*INSTRUCTIONS FOR THE TASK*:
Scan the material for the word "plane", then return every line where it appears.

__________________________________________________

crystal  symmetry  theory  result
ordered AuGa$_{0.5}$Al$_{0.5}$  R3m  r2SCAN  n(Al 3p) per atom summed over filled states 2.1; centre of gravity of the occupied Al 3p states with respect to the Fermi energy -4.21 eV
Fr2FeSe2  Ibam  r2SCAN+rVV10 shifted to the HSE06 gap  refractive index n along [100] at λ = 589 nm 2.12; RI at 589 nm (along b) 2.12; refractive index for 589 nm light polarised parallel to the c-axis 2.84
Na$_{4}$CeHo$_{3}$S$_{8}$  R$\bar{3}$m  r2SCAN  minimum Ho–S interatomic distance 2.74 angstrom; minimum Ce–S interatomic distance 2.83 angstrom; minimum Na–S interatomic distance 2.87 angstrom
Hf$_{5}$NbZn$_{4}$  P4/mmm  r2SCAN  Bader partial charge averaged over Hf sites 0.98 e; Bader partial charge averaged over Nb sites -0.63 e; Bader partial charge averaged over Zn sites -1.07 e
Co13Ni16  I-43m  r2SCAN  n(Co 3d) per atom summed over filled states 7.7; centre of gravity of the occupied Co 3d states with respect to the Fermi energy -3.19 eV; n(Ni 3d) per atom summed over filled states 8.8; centre of gravity of the occupied Ni 3d states with respect to the Fermi energy -2.27 eV
TaNi$_{9}$Ga$_{2}$  P4/mmm  r2SCAN  modulus of rigidity 100 GPa; Young's modulus 260 GPa; Poisson's ratio (μ) 0.30; mass density 10.3 g/cm³; B 216 GPa; Ranganathan–Ostoja-Starzewski anisotropy index 0.72
CsTlGe$_{2}$F$_{6}$  C2/c  r2SCAN  distance to the convex hull 78 meV atom⁻¹; energy of cohesion 3.97 eV atom⁻¹; mass density 4.68 g/cm³; spin-orbit-corrected formation energy per atom -2.366 eV atom⁻¹
Ca$_{3}$Cu$_{3}$Ag  C2/m  r2SCAN  Bader partial charge averaged over Ca sites 1.33 e; Bader partial charge averaged over Cu sites -1.04 e; Bader partial charge averaged over Ag sites -0.86 e
Pd$_{2}$ZnIn$_{2}$  P$\bar{3}$m1  r2SCAN  Drude plasma frequency 6.52 eV; root-mean-square Fermi velocity 10.1 ×10⁵ m/s; ρ$_{0}$ × λ 11.9 ×10⁻¹⁶ Ω m²; minimum unscreened plasma frequency 5.90 eV; ω$_{p}$,max 6.81 eV; product of bulk resistivity and mean free path (ρ$_{0λ}$) along the optimal axis 11.1 ×10⁻¹⁶ Ω m²
La$_{2}$AgSn  P2$_{1}$/m  r2SCAN  minimum Ag–Sn interatomic distance 2.97 angstrom; minimum La–Ag interatomic distance 3.24 angstrom
Zr6Co5Rh  Cmmm  r2SCAN  formation energy per atom -0.40 eV atom⁻¹
Ba$_{2}$RuOsO$_{6}$  R$\bar{3}$m  r2SCAN  minimum Os–O interatomic distance 1.95 angstrom; minimum Ru–O interatomic distance 2.05 angstrom; minimum Ba–O interatomic distance 2.85 angstrom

{"compound": "CoNiAg2Al6", "space_group": "Amm2", "method": "hybrid DFT (HSE06)", "remark": "doubtful: it includes the strain energy of another functional's geometry", "energy of formation [eV per atom]": -0.12}
{"compound": "Zr2N2Te", "space_group": "Immm", "method": "DFT (LDA)", "energy of formation [eV per atom]": -1.66}
{"compound": "Mg2Zn3Se2O3", "space_group": "P1", "method": "hybrid DFT (HSE06)", "energy of formation [eV per atom]": -1.52}
{"compound": "CrZn3Se4", "space_group": "P-43m", "system": "spins ferromagnetic", "method": "r²SCAN-L", "remark": "doubtful: it includes the strain energy of another functional's geometry", "energy of formation [eV per atom]": -0.53}
{"compound": "Hg2Cd2S3Se", "space_group": "P4/mmm", "method": "DFT (r2SCAN)", "remark": "doubtful", "energy of formation [eV per atom]": -0.37}
{"compound": "Y2WMoSi2C", "space_group": "Cm", "method": "DFT (LDA)", "remark": "doubtful: it includes the strain energy of another functional's geometry", "energy of formation [eV per atom]": -0.64}
{"compound": "KInF3", "space_group": "R3", "method": "PET-MAD-S 1.6+D3(BJ) (machine-learned potential)", "energy of formation [eV per atom]": -2.74}
{"compound": "Na2TiWN4", "space_group": "I-4", "method": "r²SCAN+SOC", "energy of formation [eV per atom]": -0.95}
{"compound": "C14H12N2S4", "space_group": "P-1", "method": "rVV10", "energy of formation [eV per atom]": -0.05}
{"compound": "IrCu4Ag4", "space_group": "I4/mmm", "method": "rev-vdW-DF2", "remark": "doubtful: it includes the strain energy of another functional's geometry", "energy of formation [eV per atom]": 0.23}
{"compound": "AuCu2Sn3", "space_group": "P6_3/mmc", "method": "hybrid DFT (HSE06)", "remark": "doubtful: it includes the strain energy of another functional's geometry", "energy of formation [eV per atom]": -0.07}
{"compound": "Mg3ZnSe2Te2", "space_group": "Pmm2", "method": "PET-OMAD-S (machine-learned potential)", "energy of formation [eV per atom]": -0.87}
{"compound": "Pt5Ag", "space_group": "P-62m", "method": "optB88-vdW", "energy of formation [eV per atom]": 0.08}
{"compound": "GeTi4C4Sn", "space_group": "I-4", "method": "WC", "remark": "doubtful: it includes the strain energy of another functional's geometry", "energy of formation [eV per atom]": 0.14}
{"compound": "InB2P2Sb", "space_group": "P3m1", "method": "RPA@r²SCAN", "energy of formation [eV per atom]": 0.15}
{"compound": "Ag2HgSiSTe3", "space_group": "Cm", "method": "MS-PBEl", "energy of formation [eV per atom]": -0.16}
First-principles data

formula  system  functional  bond length P-N (the shortest at the defect) [Å]  net spin moment [μB]
beta-Si3N4  complex formed by a substitutional Mg impurity at the Si site and a substitutional P impurity at the Si site, charge 0, C1 symmetry  r²SCAN  1.566  1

Calculated properties

Calculations on Co₃FeGe (space group Cmcm, no. 63) with HSE06 yield a calculated bandgap of 0.00 eV. With rVV10, we obtain for Ti4MoWSe2Te10 (space group Cm) a calculated bandgap of 0.00 eV. With HSE06, we obtain for ZnCdHgSe₃ (space group Imm2, no. 44) a calculated bandgap of 1.09 eV. With GGA-PBEsol, we obtain for Pd₃IrZr₂Si₄ (space group P4̄m2, no. 115) a calculated bandgap of 0.00 eV. With r²SCAN, we obtain for SnHgSTe (space group P4/mmm, no. 123) (in the PbSnSTe lattice) a calculated bandgap of 0.00 eV. With revPBE0, we obtain for Cd₆Cs₃Rb₃AsP₅ (space group P31m, no. 157) a calculated bandgap of 1.54 eV. Calculations on Mg₃Cd₂S₃Se₂ (space group Imm2, no. 44) (+0.8% equibiaxial strain in (010)) with HSE06 yield a calculated bandgap of 2.84 eV. Calculations on Sn₄GeSi₇ (space group P3m1, no. 156) with HSE06 (remark: doubtful: so small a gap may close between the k-points) yield a calculated bandgap of 0.02 eV. Calculations on gold monosulfide (space group C2/m, no. 12) with r²SCAN+D3(BJ) yield a calculated bandgap of 0.58 eV. With HSE06, we obtain for NbMoCo (space group Cm) a calculated bandgap of 0.00 eV. With r²SCAN, we obtain for MnCuBaTe₃ (space group P2₁/m, no. 11) a calculated bandgap of 0.00 eV. With LDA, we obtain for Nb3Cr5C4 (space group P4mm) (no spin) a calculated bandgap of 0.00 eV. Calculations on niobium pentafluoride (space group P4/n, no. 85) (under an applied pressure of 4.5 GPa) with rev-vdW-DF2 yield a calculated bandgap of 4.75 eV. With HSE06, we obtain for CuAgRhY₃Mg₃ (space group P6̄, no. 174) a calculated bandgap of 0.00 eV. Calculations on cesium hexafluorobromate (space group R3̄m, no. 166) (ε_[0001] = +1.5%, uniaxial) with DD-PBE0 yield a calculated bandgap of 7.71 eV. With LDA (VWN), we obtain for Al₅CuRu₄ (space group P4/mmm, no. 123) (ε_[100] = +3%, uniaxial) a calculated bandgap of 0.00 eV. Calculations on CuZn₃Ir₄V₄ (space group I4mm, no. 107) with LDA yield a calculated bandgap of 0.00 eV. With LDA (VWN), we obtain for Hf3ZrN4 (space group Pm-3m) a calculated bandgap of 0.00 eV. Calculations on Zn₂Cd₃MgSe₆ (space group Cm, no. 8) (-0.5% equibiaxial strain in (001)) with sX-LDA yield a calculated bandgap of 1.70 eV. Calculations on ScSiNO₂ (space group Imma, no. 74) (in the LuSiNO₂ lattice) with HSE06 yield a calculated bandgap of 2.73 eV. With r²SCAN, we obtain for Cr13CoIr2 (space group P4/mmm) (on the lattice of Fe13CoIr2) (remark: doubtful) a calculated bandgap of 0.00 eV. Calculations on MnRb₂CsO₄ (space group I4̄2m, no. 121) (under an applied pressure of 1 GPa) with HSE06 yield a calculated bandgap of 3.78 eV. Calculations on Ta₄Sb₂AsP (space group P3̄m1, no. 164) with OFR2 yield a calculated bandgap of 0.00 eV. Calculations on CrNiCo4Al2 (space group R-3m) with HSE12 yield a calculated bandgap of 0.00 eV.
| Compound | Symmetry | System | Theory | Result |
|---|---|---|---|---|
| Tl2SnO3 | Pnma | - | HSE06 + SOC | intrinsic electron or hole concentration at 900 K 3.2e+15 cm⁻³ |
| SrZnNi(PO4)2 | P-1 | - | r2SCAN+U and HSE06 | wavenumber ν̃ of the most intense IR line 1046 cm⁻¹; absolute infrared intensity of the most intense band 908 km/mol; total IR intensity 7872 km/mol; maximum polar LO phonon wavenumber 1182 cm⁻¹ |
| BiGaTe | Cm | - | r2SCAN and r2SCAN+rVV10 | index of refraction (polarization at polar angle 48° from z, azimuth 180° from x) 2.962; index of refraction (polarization at polar angle 42° from z, azimuth 0° from x) 2.972; refractive index for polarisation parallel to the b-axis 3.430 |
| Ag$_2$MgSiSe$_3$S | Cm | 300 K | r2SCAN | upper cut-off frequency enclosing 50% of the integrated spectral thermal conductivity κ(ω) 30 cm⁻¹; upper cut-off frequency enclosing 90% of the integrated spectral thermal conductivity κ(ω) 134 cm⁻¹ |
| RhTe$_6$Br$_3$ | R$\bar{3}$c | - | r2SCAN and r2SCAN+rVV10 | maximum polar LO phonon wavenumber 207 cm⁻¹ |
| double perovskite Sr$_2$CaTeO$_6$ | - | 600 K | r2SCAN | a-axis lattice thermal conductivity of a single 100 nm grain 1.3 W/(m·K); lattice thermal conductivity κ$_L$ of an individual 100 nm crystallite along the b axis 1.2 W/(m·K); intragrain lattice thermal conductivity along c for a grain size of 100 nm 1.4 W/(m·K) |
| Na2CdSnS4 | I-4 | holes | r2SCAN + SOC | thermopower S with 1e+18 carriers/cm³ at 300 K 491 μV/K; thermopower S with 1e+19 carriers/cm³ at 300 K 298 μV/K; thermopower S with 1e+20 carriers/cm³ at 300 K 138 μV/K; thermopower S with 1e+21 carriers/cm³ at 300 K 78 μV/K |
| Nd$_2$O$_2$(O$_2$) | C2/m | hole-type charge carriers | r2SCAN + SOC | thermopower S with 1e+18 carriers/cm³ at 900 K 847 μV/K; thermopower S with 1e+19 carriers/cm³ at 900 K 649 μV/K; thermopower S with 1e+20 carriers/cm³ at 900 K 451 μV/K; thermopower S with 1e+21 carriers/cm³ at 900 K 256 μV/K |
| Mn$_2$FeCr$_3$O$_8$ | R$\bar{3}$m | - | r2SCAN+U | vibrational free energy at 50 K 71 meV/atom; vibrational free energy at 100 K 70 meV/atom; vibrational free energy at 200 K 64 meV/atom; vibrational free energy at 298 K 50 meV/atom; vibrational free energy at 600 K -26 meV/atom; vibrational free energy at 1000 K -181 meV/atom |
| NaTbP$_2$S$_6$ | P$\bar{1}$ | - | r2SCAN | volume per atom 22.8 Å³ per atom |
| KAgF4 | I4/mcm | - | r2SCAN | maximum polar LO phonon wavenumber 630 cm⁻¹ |
| Fe$_{13}$O$_{14}$ | R$\bar{3}$ | - | r2SCAN+U | net magnetic moment μ 0.15 μ_B/atom |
plumbous oxide (PbO), two-dimensional (2D) nanosheet, +1.5% biaxial strain in its plane by TPSS -> calculated band gap 2.54 eV
TiTa4VC4 (titanium tantalum vanadium carbide) (space group C2/m, No. 12) by PBE -> calculated band gap 0.00 eV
Computed values

VTaO4 (I-4m2) | DFT (PBEsol) | net spin moment 0.32 μB/atom
face-centered cubic Pt | DFT (PBE) | atomic volume 15.6 Å³/atom [experimental value: volume 15.08 Å³/atom (diffraction)]
Ag (Fm-3m), biaxially strained by +0.75% in the (001) plane | EAM (force field) | E(ε) − E(0) 0.436 meV atom⁻¹ | average in-plane stress (tensile positive) 0.527 GPa
LiF (Fm-3m), uniaxial strain ∥ [001]: +0.5% | DFT (PBE) (remark: doubtful) | harmonic average of the effective mass of holes over crystal directions 2.397 m₀
NaCl-type NaH | DFT (LDA) | conduction-band effective mass 0.44 m₀
HgBaO2 (R-3m), biaxially strained by -0.5% in the (0001) plane | DFT (PBEsol) | atomic volume 23.3 Å³/atom [experimental value: unstrained HgBaO2 (P6322): volume 20.59 Å³/atom (diffraction)]
Ta2Re3 (R-3m) | PET-OMat-S (machine-learned potential) (remark: without LO-TO splitting) | ω_max(Γ) 191 cm^-1
B2NP (P-4m2), uniaxial strain ∥ [001]: +0.5% | GFN1-xTB (tight binding) | E(ε) − E(0) 0.272 meV atom⁻¹ | uniaxial stress (tension positive) 1.961 GPa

Y2TeO6 (P2_12_12_1) was studied in HSE06, where its computed band gap equals 5.40 eV.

PBE+D3(BJ) gives a free-standing 2D crystal of NbMoSe₄ (space group Pmma) (3-layer) a work function of 5.5 eV.
PBEsol predicts that the PdNiGe(100) surface (space group Pmn2₁) (7.8 Å thick layer) has a work function of 4.9 eV.
PBE gives the (010) surface of TiNbSi4 (space group Amm2) (5.3 Å film) a work function of 4.7 eV.
r2SCAN gives the MoRu₃(0001) surface (space group P6₃/mmc) (4.3 Å thick layer) a work function of 4.9 eV.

__________________________________________________

*FINAL ANSWER*:
plumbous oxide (PbO), two-dimensional (2D) nanosheet, +1.5% biaxial strain in its plane by TPSS -> calculated band gap 2.54 eV
Ag (Fm-3m), biaxially strained by +0.75% in the (001) plane | EAM (force field) | E(ε) − E(0) 0.436 meV atom⁻¹ | average in-plane stress (tensile positive) 0.527 GPa
HgBaO2 (R-3m), biaxially strained by -0.5% in the (0001) plane | DFT (PBEsol) | atomic volume 23.3 Å³/atom [experimental value: unstrained HgBaO2 (P6322): volume 20.59 Å³/atom (diffraction)]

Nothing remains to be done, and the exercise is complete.